The franc zone includes member countries of the West African Economic and Financial Union (UMOEA- French acronym) and the Central African Economic and Monetary Union (CEMAC). The UMOEA states are Benin, Burkina Faso, Cote d'Ivoire, Guinea-Bissau, Mali, Niger, Senegal and Togo while CEMAC comprises Cameroon, Congo, Equatorial Guinea, Gabon, Chad and Central African Republic.
Participants in the meeting, which discussed ways to fight money laundering and the financing of terrorism, noted that the rapid development of new payment mechanisms linked to new technologies tended to provide increasingly sophisticated tools for whitewashing money derived from crime while preserving the anonymity of transactions.
The meeting called on UMOEA, CEMAC and the Comoro Islands to take steps to legislate against money laundering by the end of the year. "Any delays in this regard could penalise the development of the economies of the zone, especially their financial markets and send a negative signal to the international community," the ministers said.

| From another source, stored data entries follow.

Simulation summary

crystal	space group	system	theory	remark	result	expt.
monoclinic CsGaTe2 (cesium gallium telluride)	C2	-	DFT-r2SCAN	-	frequency of the lowest Γ-point optical mode (negative values denote imaginary frequencies) 19.29 1/cm; average electronic part of the relative permittivity 4.169; mean long-wavelength refractive index 2.042	-
tetragonal Sc2CoIn intermetallic	P4/mmm	-1.5% (100) biaxial strain	HISS	-	frequency of the lowest Γ-point optical mode (negative values denote imaginary frequencies) 128.0 1/cm	-
tetragonal ZnPbP2 (zinc lead phosphide)	I-42d	constrained to the ZnSnP2 lattice	DFT-HSE06	-	calculated lowest direct bandgap 0.806 eV	-
Rb2NaTa3O9	P-3m1	-	r2SCAN+D3(BJ)-ATM	without LO-TO splitting	highest Γ-point phonon frequency 902 1/cm	-
chalcopyrite CuAlSe2	I-42d	-2% biaxial strain in the (100) plane	SevenNet-0 (machine-learned potential)	-	mean atomic volume 21.9 Å³/atom	unstrained CuAlSe2 (I-42d): volume 21.54 Å³/atom (diffraction)
tetragonal Ga2S2Te	I4_1md	-	DFT-PBEsol	-	highest Γ-point phonon frequency of the simulation cell 376.5 1/cm	-
rhombohedral ordered In0.375Ga0.625P0.25As0.75	R3m	+1.6% (0001) biaxial strain	DFT-HSE06	-	calculated bandgap 0.58 eV	-
monoclinic ordered BeSnP1.5As0.5	C2	-	DFT-PBEsol	-	polycrystalline transverse sound velocity 3.345 km/s; elastic-constant Debye temperature TD 406.0 K	-
tetragonal AlBP2	P-4m2	at 4 GPa	DFT-PBEsol	-	mean atomic volume 15.2 Å³/atom	-
tetragonal Zn4Si (zinc silicide)	I-42m	-	DFT-r2SCAN	-	calculated bandgap 0.00 eV	-
monoclinic ordered AgInS0.5Te1.5	C2	at 1.5 GPa	SevenNet-l3i5 (machine-learned potential)	without LO-TO splitting	highest Γ-point phonon frequency 261 1/cm	-
monoclinic Y2SeS2	C2/m	-	DFT-PBEsol	-	static dielectric constant ε0 16.7	-
orthorhombic Ta2O5 (tantalum oxide)	Cmmm	at 6 GPa	B3PW91	-	calculated bandgap 3.92 eV	Ta2O5 (Amm2) at ambient pressure: band gap 4.0 eV (powder, diffuse reflectance)
Y5AlN6	Cmmm	on the lattice of Sc5AlN6	DFT-PBEsol	-	mean density of states in a window of roughly ±0.4 eV centred on EF 0.104 states/eV per atom	-
Heusler Fe2MnSi	-	uniaxially strained by -0.75% along [001]	DFT-HSE06	doubtful	frequency of the lowest Γ-point optical mode (negative values denote imaginary frequencies) 146.3 1/cm	-
Ba2SrLu4O9	R3	-	DFT-r2SCAN	-	effective mass of electrons 0.46 m_e	-
trigonal CsNaMoCl6 (cesium sodium molybdenum chloride)	P312	+1.2% (0001) biaxial strain	DFT-PBEsol	-	mean atomic volume 33.5 Å³/atom	-
tetragonal MgAg2SnSe4 (magnesium silver tin selenide)	I-42m	-	TPSS	doubtful: the gap is so narrow that the bands may be inverted	orientationally averaged effective hole mass (harmonic average) 0.147 m_e	-
Sn5SSe4	C2/m	-	r2SCAN+rVV10	-	mean atomic volume 26.2 Å³/atom	-
orthorhombic Rh3PtB4 (rhodium platinum boride)	C222	-	DFT-PBEsol	doubtful: it relaxed to a cell whose proportions differ from the given one's by over 8%	mean atomic volume 12.9 Å³/atom	-
monoclinic As2Se3	C2/m	-	r2SCAN+D3(BJ)	-	enthalpy of formation -0.12 eV atom⁻¹	As2Se3 (monoclinic, P21/c): formation enthalpy -102.5 kJ/mol (298.15 K)
trigonal PtSn2SSe5	P3m1	at 4 GPa	DFT-r2SCAN	doubtful: the gap is so narrow that the bands may be crossed or inverted	calculated lowest direct bandgap 1.212 eV	-
orthorhombic B5PAsSb3	Imm2	at 1 GPa	OFR2	doubtful: the gap is so narrow that the bands may be crossed or inverted	calculated lowest direct bandgap 0.135 eV	-
tetragonal AuO (gold oxide)	P4_2/mmc	-	DFT-HSE06	-	mean atomic volume 15.1 Å³/atom	-
orthorhombic ordered Ga0.5Al1.5NP	Cmm2	-	MACE-MPA-0 (machine-learned potential)	-	elastic-constant Debye temperature TD 509.0 K	-
tetragonal Mg2AgInSe4 (magnesium silver indium selenide)	I-42m	-	PET-OMat-S (machine-learned potential)	-	frequency of the lowest Γ-point optical mode (negative values denote imaginary frequencies) 43.76 1/cm	-
orthorhombic GaAl2P3 (gallium aluminum phosphide)	Imm2	uniaxial [100] strain of +2%, laterally clamped	DFT-PBEsol	-	total energy per atom referenced to zero strain 3.830 meV per atom; uniaxial normal stress (compression negative) 3.056 GPa	-
monoclinic SrSnTe2 (strontium tin telluride)	Cm	-	DFT-HSE06	-	mass density 5.315 g/cm^3; mean NN distance 3.062 angstrom; length of lattice vector a 6.614 angstrom; b 6.545 angstrom; unit-cell parameter c 6.662 angstrom; conventional unit cell angle β 90.74 °	-
trigonal BaAl2SnO6 (barium aluminum tin oxide)	P-3m1	-	HSEsol	-	calculated bandgap 2.62 eV	-
In5GaAs2Sb4	Cm	-	DFT-r2SCAN	-	length of lattice vector a 19.48 angstrom; b 4.484 angstrom; unit-cell parameter c 8.981 angstrom; mass density 5.572 g/cm^3; mean NN distance 2.674 angstrom; conventional unit cell angle β 103.3 °	-
trigonal ScAl5N6 (scandium aluminum nitride)	P3m1	-1.5% (0001) biaxial strain	DFT-r2SCAN	-	total energy per atom referenced to zero strain 6.894 meV per atom; mean in-plane stress σ∥ (positive = tensile) -6.612 GPa	-
B4AlN2As3	R3m	-	DFT-r2SCAN	-	mean density of states in a window of roughly ±0.2 eV centred on EF 0.039 states/eV per atom	-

With a view to improving coordination in the fight against money laundering, some countries have begun drawing up lists of institutions which, they say, participate in such activities, and sharing them with other members of the franc zone.
Cameroon's minister of economic affairs and finance, Meva'a Meboutou, said the names and contact details of such individuals and companies had been sent to banking institutions in his country. "These banks have to monitor the financial operations of certain businessmen who try to exploit Cameroon's territory to whitewash dirty money," he said on Monday at a joint news conference with Josselin.
Issues addressed by Josselin at the news conference included the fate of the CFA franc which, he said, would not be devalued as a result of the replacement of the French franc and other European currencies by the euro. The switch to the euro has not affected the solidity of the CFA franc, he said.
Josselin also said that France would continue to support African countries. Paris is the main source of bilateral aid to member countries of the franc zone. The 2.02 billion euros it provided them in 2000 accounted for about 42 percent of all public bilateral development aid they received in that year.